The placement of all of al-Walaja al-Jadida, including the part that fell within Israeli municipal boundaries, under military rule enabled Israel to designate the villagers’ properties on the northern side as “Absentee Property.” In 1980, with Israel’s announcement of the annexation of East Jerusalem, including ‘Ayn Jweizeh, Israel started using the 1950 Absentee Property Law to confiscate private property and land in the northern part of the village, which resulted in tens of home demolitions and the displacement of more villagers, who were rendered refugees for the second time. This process continues to this day, with the remaining inhabitants on the northern side of al-Walaja al-Jadida under perpetual threat of expulsion from their homes. Indeed, Israel considers approximately 150 homes in ‘Ayn Jweizeh to be illegally built. Thus, they are under constant threat of demolition.20 

Because of this situation, not only is the presence of Palestinian homes and structures in the area deemed illegitimate, but even the residents themselves. Therefore, Israel considers those residents who have PA-issued IDs to be living in their own homes illegally. In addition, despite the fact that the northern side of the village’s border with the municipality of Jerusalem is not physically blocked by the Separation Wall, holders of PA IDs are prohibited from crossing over the city boundaries without military-issued entry permits. If they do dare enter, Israeli soldiers sometimes raid the village to arrest them.21 

To confront this impossible situation, the inhabitants of ‘Ayn Jweizeh appealed to the Israeli Supreme Court twice to be considered part of the West Bank: first, in 1989, and then again in 2003. However, both appeals were rejected.22 Indeed, in 2004, 80 Palestinian villagers were arrested for their mere presence next to their homes that fall within Israel’s Jerusalem municipal boundaries.23 And so, in the same year, villagers requested to do the opposite—i.e., to legalize the residential status of 280 persons living in ‘Ayn Jweizeh as Israeli permanent residents. This request was also rejected in 2008.24 The residents of ‘Ayn Jweizeh were thus condemned to live in legal limbo, under the absurd status of being illegal occupants of in their own homes.

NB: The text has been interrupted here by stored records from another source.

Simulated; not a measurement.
{"formula": "ZnGeAs2", "space_group": "P-4m2", "property": "Seebeck coefficient against doping and temperature", "of": {"carriers": "holes"}, "method": {"name": "Boltzmann equation at a constant relaxation time, on r²SCAN's bands with spin–orbit coupling", "program": "The DFT code and BoltzTraP2 26.3.1", "known_error": "In our tests on six undoped semimetals at 300 K, it had the wrong sign in four, and missed the measured coefficients by 9 to 177 μV/K. In later tests with the DFT code on ScAs and WSi₂, whose bands overlap by over 1 eV, it had the right signs, and missed their small coefficients by up to 7 μV/K. Our only test on a doped crystal whose bands overlap by over 0.1 eV in r²SCAN was Cu₃SbSe₄, which is really a semiconductor, and there it missed measured coefficients by up to 340 μV/K."}, "notes": ["BoltzTraP2 interpolated the bands from 604 k-points that symmetry leaves distinct, and misses further points near the edges by about 1 meV.", "Each mass is that of one parabolic band with as many holes and the same conductivity or Seebeck coefficient. Those are of the holes alone, and count the undoped crystal's own among them.", "The values without an axis are for grains of all orientations side by side.", "While one sign of carrier conducts, the coefficient depends on how the relaxation time changes with energy, and not on its length. The second set of values has scattering in proportion to the density of states, which in doped crystals missed measurements by more, nearly always falling short, and sometimes had the wrong sign. Among undoped semimetals it had the measured sign in CoSi, NbP, NbAs, TaAs and ScAs, but on r²SCAN's bands not in Fe₂VAl.", "Doping only moves the Fermi level in the static crystal's bands, which is crude at 10²¹ per cm³. Phonon drag and polarons are left out, and whether the crystal can be so doped or so heated isn't calculated."], "caution": "Some of these results are doubtful; see the notes after them.", "values": {"net_doping_per_cm3": [1e+18, 1e+19, 1e+20, 1e+21], "seebeck_coefficient_microvolt_per_K": {"300 K": [1, 6, 38, 36], "600 K": [-7, 0, 55, 70], "900 K": [-12, -6, 51, 101]}, "seebeck_coefficient_with_scattering_by_density_of_states_microvolt_per_K": {"300 K": [-65, -61, -13, 13], "600 K": [-74, -75, -56, 23], "900 K": [-69, -70, -68, 23]}, "seebeck_coefficient_by_axis_microvolt_per_K": {"a": {"300 K": [1, 6, 37, 35], "600 K": [-10, -3, 52, 70], "900 K": [-17, -11, 46, 103]}, "c": {"300 K": [1, 6, 41, 36], "600 K": [1, 8, 64, 70], "900 K": [2, 9, 66, 97]}}, "conductivity_over_relaxation_time_1e18_per_ohm_m_s": {"300 K": [9.3, 9.3, 11, 60], "600 K": [12, 12, 13, 60], "900 K": [16, 16, 17, 59]}, "conductivity_over_relaxation_time_by_axis_1e18_per_ohm_m_s": {"a": {"300 K": [10, 10, 12, 62], "600 K": [13, 13, 14, 61], "900 K": [17, 17, 18, 61]}, "c": {"300 K": [7.7, 7.7, 9.3, 57], "600 K": [9.8, 9.8, 11, 56], "900 K": [13, 13, 14, 54]}}, "undoped_seebeck_coefficient_microvolt_per_K": {"300 K": 0, "600 K": -7, "900 K": -12}, "undoped_seebeck_coefficient_with_scattering_by_density_of_states_microvolt_per_K": {"300 K": -66, "600 K": -74, "900 K": -69}, "undoped_seebeck_coefficient_by_axis_microvolt_per_K": {"a": {"300 K": 0, "600 K": -10, "900 K": -18}, "c": {"300 K": 0, "600 K": 0, "900 K": 2}}, "undoped_conductivity_over_relaxation_time_1e18_per_ohm_m_s": {"300 K": 9.3, "600 K": 12, "900 K": 16}, "undoped_conductivity_over_relaxation_time_by_axis_1e18_per_ohm_m_s": {"a": {"300 K": 10, "600 K": 13, "900 K": 17}, "c": {"300 K": 7.7, "600 K": 9.8, "900 K": 13}}, "undoped_carriers_of_each_sign_per_cm3": {"300 K": 3.8e+19, "600 K": 5.2e+19, "900 K": 7.5e+19}, "fermi_level_below_the_valence_band_top_eV": {"300 K": [0.08, 0.08, 0.15, 0.41], "600 K": [0.06, 0.07, 0.13, 0.4], "900 K": [0.04, 0.04, 0.1, 0.38]}, "conductivity_mass_in_electron_masses": {"300 K": [0.38, 0.38, 0.4, 0.47], "600 K": [0.4, 0.4, 0.42, 0.47], "900 K": [0.43, 0.43, 0.43, 0.48]}, "seebeck_mass_in_electron_masses": {"300 K": [0.66, 0.67, 0.75, 1.2], "600 K": [0.78, 0.78, 0.85, 1.2], "900 K": [0.91, 0.92, 0.96, 1.3]}, "highest_power_factor_over_relaxation_time_1e10_W_per_m_K2_s": {"300 K": 7.6, "600 K": 29, "900 K": 60}, "doping_at_that_power_factor_per_cm3": {"300 K": 1e+21, "600 K": 1e+21, "900 K": 1e+21}, "seebeck_coefficient_at_that_power_factor_microvolt_per_K": {"300 K": 36, "600 K": 70, "900 K": 101}, "overlap_of_these_bands_eV": 0.24}, "structure": {"cell": {"a": 3.98, "c": 5.685}, "sites": [["Zn", "1a", 0, 0, 0], ["Ge", "1c", 0.5, 0.5, 0.5], ["As", "2g", 0, 0.5, 0.2435]], "relaxed_in": "r²SCAN", "starting_structure": "a calculated one from the Materials Project"}, "ground_state": {"method": "r²SCAN", "program": "dft", "energy_above_hull_meV_per_atom": 27, "magnetic_order": "none"}, "notes_on_the_results": {"notes": ["The undoped crystal's own electrons and holes change the coefficient by 10 μV/K or more up to 10²⁰ per cm³ at 300 K, up to 10²⁰ at 600 K and up to 10²⁰ at 900 K, and the second set's often at heavier doping and lower temperature too. Those values, of which some even have their sign reversed, hang on the overlap, and on giving electrons and holes the same relaxation time. r²SCAN can close a real gap.", "The bands have an overlap of 0.24 eV, against an overlap of 0.18 eV without spin–orbit coupling. A narrow gap or an overlap can change much with the method, and these results with it.", "Within 0.3 eV of their top, the valence bands have maxima at a point near k = (0, 0, 0.04) (2 valleys) and at a point near k = (0, 0, 0.03) (2 valleys, 0.19 eV lower). Here k is in the reciprocal axes of the conventional cell. Valleys with a barrier of under 15 meV between them count as one.", "If the real crystal has a gap, even HSE06 may leave it too narrow or closed, since the structure was relaxed without one, which can move the bonds that set it.", "The undoped values hang on the overlap, and the coefficient above all on the assumption that electrons and holes have the same relaxation time.", "The highest power factor is sought among the dopings of 10¹⁷ to 10²¹ per cm³ that give the coefficient the carriers' own sign, and leave the Fermi level within 0.5 eV of the overlap. At 300, 600 and 900 K it is still rising at one of those limits. At 300 and 600 K its coefficient is under 100 μV/K in size, so the carriers' own conduction of heat would leave a poor thermoelectric.", "The remaining notes are on the crystal's structure and ground state.", "The crystal lies 27 meV per atom above another structure of this formula, a measured one (COD 2310650) in space group I-42d.", "The ground state's bands, in r²SCAN, touch or overlap only slightly, and that functional can close a real gap."]}, "run_times": {"this_property": ["r²SCAN+SOC single point with band energies, 4 runs (4 atoms, 576 k-points): from 9 s (bands at 54 k-points) to 18 s (bands at 260 k-points) on 16 vCPUs (AMD EPYC), summing to 56 s.", "BoltzTraP2, band interpolation and Boltzmann transport (4 atoms, 10 bands, 604 irreducible k-points): 24 s on 4 vCPUs (Intel Xeon).", "BoltzTraP2, band interpolation and search for valleys (4 atoms, 10 bands, 604 irreducible k-points): 37 s on 4 vCPUs (Intel Xeon).", "Together these used 19 vCPU-minutes."]}}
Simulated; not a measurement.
{"formula": "TlHg2InCl4", "space_group": "P1", "property": "orbital make-up of the electronic states", "method": {"name": "r²SCAN+rVV10, with Löwdin's projections of the states", "program": "our DFT code", "known_error": "In our tests on 61 crystals, our DFT code and VASP agreed within 0.05 eV on a centre and 1 point on a share nine times in ten, but another choice of orbitals often changes a share by 10 to 60% of itself, and typically moves a centre by 0.1 eV, or by 0.3 for an early metal's d and 0.7 for a metal's p."}, "notes": ["Our DFT code projects the states on free atoms' orbitals, made orthogonal by Löwdin's method, and our own script averages over energy, so counts and shares are approximate.", "A shell's centre is the mean energy of the middle 80% of its filled states, over all its element's atoms, and its marks are the means around their 10% and 90% points. Its count includes its share of the bonds, so a formally empty shell has one too.", "Energies are from the valence-band top, and states are counted down to −17 eV. A shell may have gaps between its marks, so its centre is a mean and needn't be a level. Weight in a distant band can pull a mark far out, and the centre too.", "The shares of the highest filled and the lowest empty state are means over any states that are degenerate with them. Those within 0.3 eV can differ, since a flatter band nearby can outweigh that state.", "These states are calculated without spin–orbit coupling, which would split Hg 5d, In 5p and Tl 6p.", "The remaining notes are on the crystal's structure and ground state.", "Without spin–orbit coupling, the gap in r²SCAN+rVV10 of a halide of Tl or Pb is typically about 10% too narrow."], "caution": "Some of these results are doubtful; see the notes after them.", "structure": {"cell": {"a": 5.826, "b": 6.582, "c": 6.97, "alpha": 80.75, "beta": 62.85, "gamma": 86.77}, "sites": [["Tl", "1a", 0, 0, 0], ["Hg", "1a", 0.2279, 0.6839, 0.6491], ["Hg", "1a", 0.7921, 0.8408, 0.5157], ["In", "1a", 0.3658, 0.4283, 0.1439], ["Cl", "1a", 0.3332, 0.207, 0.4576], ["Cl", "1a", 0.4765, 0.7843, 0.0914], ["Cl", "1a", 0.6349, 0.2895, 0.8216], ["Cl", "1a", 0.9334, 0.4401, 0.1862]], "relaxed_in": "r²SCAN+rVV10", "starting_structure": "a calculated one from the Alexandria database"}, "values": {"filled_shells": {"Tl 6s": {"electrons_per_atom": 2.0, "centre_eV": -5.05, "lower_mark_eV": -6.7, "upper_mark_eV": -2.4}, "Tl 6p": {"electrons_per_atom": 0.9, "centre_eV": null, "lower_mark_eV": null, "upper_mark_eV": -1.0}, "Hg 5d": {"electrons_per_atom": 10.0, "centre_eV": -5.75, "lower_mark_eV": -6.2, "upper_mark_eV": -5.3}, "In 5s": {"electrons_per_atom": 0.8, "centre_eV": -8.54, "lower_mark_eV": -16.5, "upper_mark_eV": -6.3}, "In 5p": {"electrons_per_atom": 1.3, "centre_eV": null, "lower_mark_eV": null, "upper_mark_eV": -4.0}, "Cl 3p": {"electrons_per_atom": 5.4, "centre_eV": -3.8, "lower_mark_eV": -5.8, "upper_mark_eV": -2.8}}, "shares_within_0.3_eV_of_the_valence_band_top_percent": {"Tl 6p": 8, "Cl 3p": 7, "Tl 6s": 4, "Hg 5d": 1, "In 5p": 1, "the rest": 78}, "shares_within_0.3_eV_of_the_conduction_band_bottom_percent": {"In 5s": 35, "Cl 3p": 24, "Tl 6p": 21, "In 5p": 3, "the rest": 16}, "shares_of_the_highest_filled_state_percent": {"Tl 6s": 5, "Cl 3p": 5, "Tl 6p": 4, "Hg 5d": 1, "In 5p": 1, "the rest": 83}, "shares_of_the_lowest_empty_state_percent": {"In 5s": 38, "Tl 6p": 25, "Cl 3p": 24, "In 5p": 1, "the rest": 12}}, "ground_state": {"method": "r²SCAN+rVV10", "program": "our DFT code", "energy_above_hull_meV_per_atom": 110, "magnetic_order": "none"}, "notes_on_the_results": {"notes": ["Part of Tl 6p lies far down, among the s bands, which pull its lower mark down to −12.1 eV, and can pull its centre too, which comes out at −4.09 eV, so neither is given as a value.", "Part of In 5p lies far down, among the s bands, which pull its lower mark down to −16.6 eV, and can pull its centre too, which comes out at −8.03 eV, so neither is given as a value.", "The rest of the states lies in shells that aren't named, such as most elements' outer s, or in no orbital, as between the atoms. At the valence-band top it is so large that the named shells are a poor description. Most metals' empty p shells aren't projected on, so their neighbours' counts and shares take in part of that weight.", "The remaining notes are on the crystal's structure and ground state.", "The crystal's relaxation moved far from the starting structure."]}, "run_times": {"this_property": ["Our DFT code, r²SCAN+rVV10 single point with density of states (8 atoms, 80 k-points, 891-point k-mesh for the density of states): 80 s on 16 vCPUs (Intel Xeon)."]}}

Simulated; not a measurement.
{"formula": "C22H10Br2F4", "space_group": "P-1", "property": "orbital make-up of the electronic states", "method": {"name": "r²SCAN+rVV10, with Löwdin's projections of the states", "program": "our DFT code", "known_error": "In our tests on 61 crystals, our DFT code and VASP agreed within 0.05 eV on a centre and 1 point on a share nine times in ten, but another choice of orbitals often changes a share by 10 to 60% of itself, and typically moves a centre by 0.1 eV, or by 0.3 for an early metal's d and 0.7 for a metal's p."}, "notes": ["Our DFT code projects the states on free atoms' orbitals, made orthogonal by Löwdin's method, and our own script averages over energy, so counts and shares are approximate.", "A shell's centre is the mean energy of the middle 80% of its filled states, over all its element's atoms, and its marks are the means around their 10% and 90% points. Its count includes its share of the bonds, so a formally empty shell has one too.", "Energies are from the valence-band top, and states are counted down to −12 eV. A shell may have gaps between its marks, so its centre is a mean and needn't be a level. Weight in a distant band can pull a mark far out, and the centre too.", "The shares of the highest filled and the lowest empty state are means over any states that are degenerate with them. Those within 0.3 eV can differ, since a flatter band nearby can outweigh that state.", "The rest of the states lies in shells that aren't named, such as most elements' outer s, or in no orbital, as between the atoms.", "These states are calculated without spin–orbit coupling, which would split Br 4p.", "The remaining notes are on the crystal's structure and ground state.", "In a crystal of molecules, the gap in r²SCAN+rVV10 was typically 35 to 45% narrower than by G₀W₀ in our tests."], "caution": "Some of these results are doubtful; see the notes after them.", "structure": {"cell": {"a": 6.872, "b": 8.193, "c": 8.595, "alpha": 116.29, "beta": 89.99, "gamma": 102.22}, "sites": [["C", "2i", 0.0006, 0.4173, 0.1119], ["C", "2i", 0.071, 0.6911, 0.0632], ["C", "2i", 0.0721, 0.6093, 0.174], ["C", "2i", 0.3046, 0.1921, 0.5656], ["C", "2i", 0.3208, 0.1217, 0.6841], ["C", "2i", 0.3659, 0.3832, 0.6175], ["C", "2i", 0.3968, 0.2422, 0.8583], ["C", "2i", 0.4106, 0.1754, 0.9847], ["C", "2i", 0.4468, 0.5086, 0.7894], ["C", "2i", 0.4614, 0.4379, 0.9121], ["C", "2i", 0.4862, 0.2944, 0.153], ["H", "2i", 0.2433, 0.0967, 0.4318], ["H", "2i", 0.2745, 0.9723, 0.6426], ["H", "2i", 0.3494, 0.4378, 0.5254], ["H", "2i", 0.3569, 0.0268, 0.9439], ["H", "2i", 0.4949, 0.2412, 0.2476], ["Br", "2i", 0.0055, 0.6915, 0.7372], ["F", "2i", 0.1395, 0.8758, 0.1278], ["F", "2i", 0.1439, 0.718, 0.3407]], "relaxed_in": "r²SCAN+rVV10", "starting_structure": "a measured one from the Crystallography Open Database"}, "values": {"filled_shells": {"C 2p": {"electrons_per_atom": 2.7, "centre_eV": -5.28, "lower_mark_eV": -10.0, "upper_mark_eV": -1.3}, "H 1s": {"electrons_per_atom": 0.7, "centre_eV": -6.09, "lower_mark_eV": -10.1, "upper_mark_eV": -3.4}, "Br 4p": {"electrons_per_atom": 4.9, "centre_eV": -3.37, "lower_mark_eV": -6.6, "upper_mark_eV": -1.7}, "F 2p": {"electrons_per_atom": 5.1, "centre_eV": -6.96, "lower_mark_eV": -9.8, "upper_mark_eV": -4.3}}, "shares_within_0.3_eV_of_the_valence_band_top_percent": {"C 2p": 98, "Br 4p": 1, "the rest": 1}, "shares_within_0.3_eV_of_the_conduction_band_bottom_percent": {"C 2p": 93, "Br 4p": 2, "F 2p": 1, "the rest": 5}, "shares_of_the_highest_filled_state_percent": {"C 2p": 98, "Br 4p": 1, "the rest": 1}, "shares_of_the_lowest_empty_state_percent": {"C 2p": 89, "Br 4p": 3, "F 2p": 1, "the rest": 6}}, "ground_state": {"method": "r²SCAN+rVV10", "program": "our DFT code", "energy_above_hull_meV_per_atom": 241, "magnetic_order": "none"}, "notes_on_the_results": {"notes": ["What a shell has below the lowest energy that is counted, as in the 2s bands of N, O and F, is left out, so its count can be short. That limit may run through a band here, so the marks and centres of C 2p and H 1s may depend on it."]}, "run_times": {"this_property": ["Our DFT code, r²SCAN+rVV10 single point with density of states (38 atoms, 4×4×4 k-mesh, 576-point k-mesh for the density of states): 2.0 min on 16 vCPUs (AMD EPYC)."]}}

Homes with pending demolition orders in ‘Ayn Jweizeh, a neighborhood of al-Walaja village

Homes with pending demolition orders in ‘Ayn Jweizeh, a neighborhood of al-Walaja village that lies inside the Israeli municipal boundaries of Jerusalem; Gilo settlement is visible in the background.

Credit: 

Matan Golan via B’Tselem

A home belonging to the Abu Khaira family of al-Walaja, demolished by the Israeli Jerusalem municipality in 2017

A home belonging to the Abu Khaira family of al-Walaja, demolished by the municipality in 2017. In March of the following year, the family had another home demolished—the fourth home destroyed for this family in five years.

Credit: 

Anne Paq/Activestills.org

The beginning of settlement construction and expansion around al-Walaja

In the early 1970s, following Israel’s occupation of the West Bank in 1967, Palestinian lands in and around al-Walaja were confiscated for the establishment of two settlements, Gilo and Har Gilo (see Settlements). These settlements were built on confiscated Palestinian land, including 137 dunums from the eastern and southeastern parts of al-Walaja.

Gilo is a major urban settlement founded within the official municipal boundaries of Jerusalem (as expanded in 1967), while Har Gilo is a rural settlement, built right on the West Bank side of the municipal boundary. Given each settlement’s location vis-à-vis the city boundaries, each is administered by a different Israeli authority (the Jerusalem municipality and the Military Civil Administration). Nonetheless, they were established as part of one network of Israeli settlements to expand and form a link between the Gush Etzion settlement bloc south of Jerusalem with those within the expanded municipal boundaries, as part of the “Greater Jerusalem” vision (see Settlements and Israel’s Vision of a Greater [Jewish] Jerusalem).

Early construction of the first 250 apartments of Gilo settlement, 1975

Early construction of the first 250 apartments of Gilo settlement, 1975, as posted on the website of the late Arieh Sharon, architect of the project

Source: 

Ariehsharon.org

Early construction and layout of the first 250 apartments of Gilo settlement, 1975

Early construction and layout of the first 250 apartments of Gilo settlement, 1975, as posted on the website of the late Arieh Sharon, architect of the project

Source: 

Ariehsharon.org

With the Green Line to its west, expanded municipal boundaries to its north, and settlements encroaching to its east and southeast, the small village is increasingly blocked from any kind of natural growth, which contributes to its progressive asphyxiation and ghettoization.25

Post-Oslo (1995): The Third Divide—between the Village Core and the Surroundings (Areas B and C)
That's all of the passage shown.